All of the data below should be returned exactly.

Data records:
_____

Simulation summary

RPA@r²SCAN predicts that Co3Al2B2 (space group Cmmm) (remark: doubtful: it includes the strain energy of another functional's geometry) has a formation enthalpy of -0.29 eV per atom.
SG4 predicts that Ta5Ga3 (space group I4/mcm) (remark: doubtful: it includes the strain energy of another functional's geometry) has a formation enthalpy of -0.32 eV per atom. As measured, it has a formation enthalpy of -226.4 kJ/mol (powder, direct synthesis calorimetry at 1373 K).
HSE gives monoclinic ordered MgGeP1.5As0.5 (space group C2) a formation enthalpy of -0.37 eV per atom.
SCAN gives orthorhombic TaPt2Ni (space group Pmmn) (remark: doubtful: it includes the strain energy of another functional's geometry) a formation enthalpy of -0.79 eV per atom.
rVV10 gives monoclinic C4H8N2S4 (space group C2/m) a formation enthalpy of -0.07 eV per atom.
GGA-PBEsol gives monoclinic MnRuSi2 (space group P21) a formation enthalpy of -0.61 eV per atom.
RPA@r²SCAN predicts that AgZnPO4 (space group I-4) has a formation enthalpy of -1.77 eV per atom.
MACE-MPA-0 (machine-learned potential) predicts that orthorhombic NbAg2 (space group Immm) has a formation enthalpy of 0.26 eV per atom.
HSE gives hexagonal V4ZnC2As (space group P-6m2) a formation enthalpy of -0.57 eV per atom.
GGA-PBEsol predicts that trigonal ordered In0.25Al0.75As0.5P0.5 (space group P3m1) has a formation enthalpy of -0.40 eV per atom.
PET-MAD-S 1.6+D3(BJ) (machine-learned potential) predicts that InN (space group P42/mnm) has a formation enthalpy of -0.12 eV per atom. In the lab, InN (P63mc) shows a formation enthalpy of -4.2 kcal/mol (298 K).
GGA-PBEsol predicts that monoclinic ordered In0.6Ga0.4P0.4As0.6 (space group Cm) has a formation enthalpy of -0.24 eV per atom.
HSE gives trigonal Li7Au2 (space group P-31m) a formation enthalpy of -0.25 eV per atom.
PET-OMat-S (machine-learned potential) predicts that cubic TiRuFeAl (space group F-43m) has a formation enthalpy of -0.58 eV per atom.
LDA predicts that monoclinic ordered In0.25Al0.5Ga0.25As0.5P0.5 (space group Cm) (remark: doubtful: it includes the strain energy of another functional's geometry) has a formation enthalpy of -0.38 eV per atom.
PET-OMat-S (machine-learned potential) gives trigonal ordered Cs0.5K0.5GeBi (space group P3m1) a formation enthalpy of -0.15 eV per atom.
GGA-PBEsol predicts that monoclinic HfZrB (space group P2/m) has a formation enthalpy of -0.52 eV per atom.
r²SCAN predicts that LaNiBi (space group P63/mmc) has a formation enthalpy of -0.72 eV per atom.
GGA-PBEsol gives orthorhombic Cr4Mn3Ru (space group Pmmm) a formation enthalpy of 0.11 eV per atom.
AM05 gives cubic Mn3Ni (space group Pm-3n) (remark: doubtful: it includes the strain energy of another functional's geometry) a formation enthalpy of 0.00 eV per atom.
GGA-PBEsol predicts that orthorhombic ScHf2As (space group Cmcm) has a formation enthalpy of -0.67 eV per atom.
SOGGA predicts that trigonal ZrTaS2Te2 (space group P3m1) (remark: doubtful: it includes the strain energy of another functional's geometry) has a formation enthalpy of -0.91 eV per atom.
LDA gives tetragonal W5Mn3 (space group I4/mmm) (remark: doubtful: it includes the strain energy of another functional's geometry) a formation enthalpy of 0.14 eV per atom.
HSE gives triclinic Nb3VAu2 (space group P-1) (remark: doubtful: it includes the strain energy of another functional's geometry) a formation enthalpy of -0.10 eV per atom.
r²SCAN+rVV10 predicts that hexagonal TiNi6Ge6 (space group P6/mmm) (remark: doubtful: it includes the strain energy of another functional's geometry) has a formation enthalpy of -0.32 eV per atom.
GGA-PBEsol predicts that triclinic HfTa2AlC4 (space group P1) (P1 order with 50% unlike pairs) has a formation enthalpy of -0.49 eV per atom.
HSE predicts that Mn3Se4 (space group Fd-3m) (remark: not the ground state) has a formation enthalpy of -0.79 eV per atom.
r²SCAN-L predicts that trigonal TiPt2Se3Te3 (space group P31m) (remark: doubtful: it includes the strain energy of another functional's geometry) has a formation enthalpy of -0.54 eV per atom.
optB88-vdW predicts that rhombohedral Pt3Au2Ga2 (space group R-3m) (remark: doubtful: it includes the strain energy of another functional's geometry) has a formation enthalpy of -0.28 eV per atom.
PET-OMat-S (machine-learned potential) predicts that orthorhombic VNi5 (space group Cmmm) has a formation enthalpy of -0.17 eV per atom.
PBEsol+D3(BJ) gives monoclinic Li2ZnSiS2Te2 (space group C2) (remark: doubtful: it includes the strain energy of another functional's geometry) a formation enthalpy of -0.72 eV per atom.
r²SCAN+D3(BJ) gives monoclinic Cs6H4ClF (space group C2/m) a formation enthalpy of -1.05 eV per atom.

_____

*Worked solution*:
Simulation summary

RPA@r²SCAN predicts that Co3Al2B2 (space group Cmmm) (remark: doubtful: it includes the strain energy of another functional's geometry) has a formation enthalpy of -0.29 eV per atom.
SG4 predicts that Ta5Ga3 (space group I4/mcm) (remark: doubtful: it includes the strain energy of another functional's geometry) has a formation enthalpy of -0.32 eV per atom. As measured, it has a formation enthalpy of -226.4 kJ/mol (powder, direct synthesis calorimetry at 1373 K).
HSE gives monoclinic ordered MgGeP1.5As0.5 (space group C2) a formation enthalpy of -0.37 eV per atom.
SCAN gives orthorhombic TaPt2Ni (space group Pmmn) (remark: doubtful: it includes the strain energy of another functional's geometry) a formation enthalpy of -0.79 eV per atom.
rVV10 gives monoclinic C4H8N2S4 (space group C2/m) a formation enthalpy of -0.07 eV per atom.
GGA-PBEsol gives monoclinic MnRuSi2 (space group P21) a formation enthalpy of -0.61 eV per atom.
RPA@r²SCAN predicts that AgZnPO4 (space group I-4) has a formation enthalpy of -1.77 eV per atom.
MACE-MPA-0 (machine-learned potential) predicts that orthorhombic NbAg2 (space group Immm) has a formation enthalpy of 0.26 eV per atom.
HSE gives hexagonal V4ZnC2As (space group P-6m2) a formation enthalpy of -0.57 eV per atom.
GGA-PBEsol predicts that trigonal ordered In0.25Al0.75As0.5P0.5 (space group P3m1) has a formation enthalpy of -0.40 eV per atom.
PET-MAD-S 1.6+D3(BJ) (machine-learned potential) predicts that InN (space group P42/mnm) has a formation enthalpy of -0.12 eV per atom. In the lab, InN (P63mc) shows a formation enthalpy of -4.2 kcal/mol (298 K).
GGA-PBEsol predicts that monoclinic ordered In0.6Ga0.4P0.4As0.6 (space group Cm) has a formation enthalpy of -0.24 eV per atom.
HSE gives trigonal Li7Au2 (space group P-31m) a formation enthalpy of -0.25 eV per atom.
PET-OMat-S (machine-learned potential) predicts that cubic TiRuFeAl (space group F-43m) has a formation enthalpy of -0.58 eV per atom.
LDA predicts that monoclinic ordered In0.25Al0.5Ga0.25As0.5P0.5 (space group Cm) (remark: doubtful: it includes the strain energy of another functional's geometry) has a formation enthalpy of -0.38 eV per atom.
PET-OMat-S (machine-learned potential) gives trigonal ordered Cs0.5K0.5GeBi (space group P3m1) a formation enthalpy of -0.15 eV per atom.
GGA-PBEsol predicts that monoclinic HfZrB (space group P2/m) has a formation enthalpy of -0.52 eV per atom.
r²SCAN predicts that LaNiBi (space group P63/mmc) has a formation enthalpy of -0.72 eV per atom.
GGA-PBEsol gives orthorhombic Cr4Mn3Ru (space group Pmmm) a formation enthalpy of 0.11 eV per atom.
AM05 gives cubic Mn3Ni (space group Pm-3n) (remark: doubtful: it includes the strain energy of another functional's geometry) a formation enthalpy of 0.00 eV per atom.
GGA-PBEsol predicts that orthorhombic ScHf2As (space group Cmcm) has a formation enthalpy of -0.67 eV per atom.
SOGGA predicts that trigonal ZrTaS2Te2 (space group P3m1) (remark: doubtful: it includes the strain energy of another functional's geometry) has a formation enthalpy of -0.91 eV per atom.
LDA gives tetragonal W5Mn3 (space group I4/mmm) (remark: doubtful: it includes the strain energy of another functional's geometry) a formation enthalpy of 0.14 eV per atom.
HSE gives triclinic Nb3VAu2 (space group P-1) (remark: doubtful: it includes the strain energy of another functional's geometry) a formation enthalpy of -0.10 eV per atom.
r²SCAN+rVV10 predicts that hexagonal TiNi6Ge6 (space group P6/mmm) (remark: doubtful: it includes the strain energy of another functional's geometry) has a formation enthalpy of -0.32 eV per atom.
GGA-PBEsol predicts that triclinic HfTa2AlC4 (space group P1) (P1 order with 50% unlike pairs) has a formation enthalpy of -0.49 eV per atom.
HSE predicts that Mn3Se4 (space group Fd-3m) (remark: not the ground state) has a formation enthalpy of -0.79 eV per atom.
r²SCAN-L predicts that trigonal TiPt2Se3Te3 (space group P31m) (remark: doubtful: it includes the strain energy of another functional's geometry) has a formation enthalpy of -0.54 eV per atom.
optB88-vdW predicts that rhombohedral Pt3Au2Ga2 (space group R-3m) (remark: doubtful: it includes the strain energy of another functional's geometry) has a formation enthalpy of -0.28 eV per atom.
PET-OMat-S (machine-learned potential) predicts that orthorhombic VNi5 (space group Cmmm) has a formation enthalpy of -0.17 eV per atom.
PBEsol+D3(BJ) gives monoclinic Li2ZnSiS2Te2 (space group C2) (remark: doubtful: it includes the strain energy of another functional's geometry) a formation enthalpy of -0.72 eV per atom.
r²SCAN+D3(BJ) gives monoclinic Cs6H4ClF (space group C2/m) a formation enthalpy of -1.05 eV per atom.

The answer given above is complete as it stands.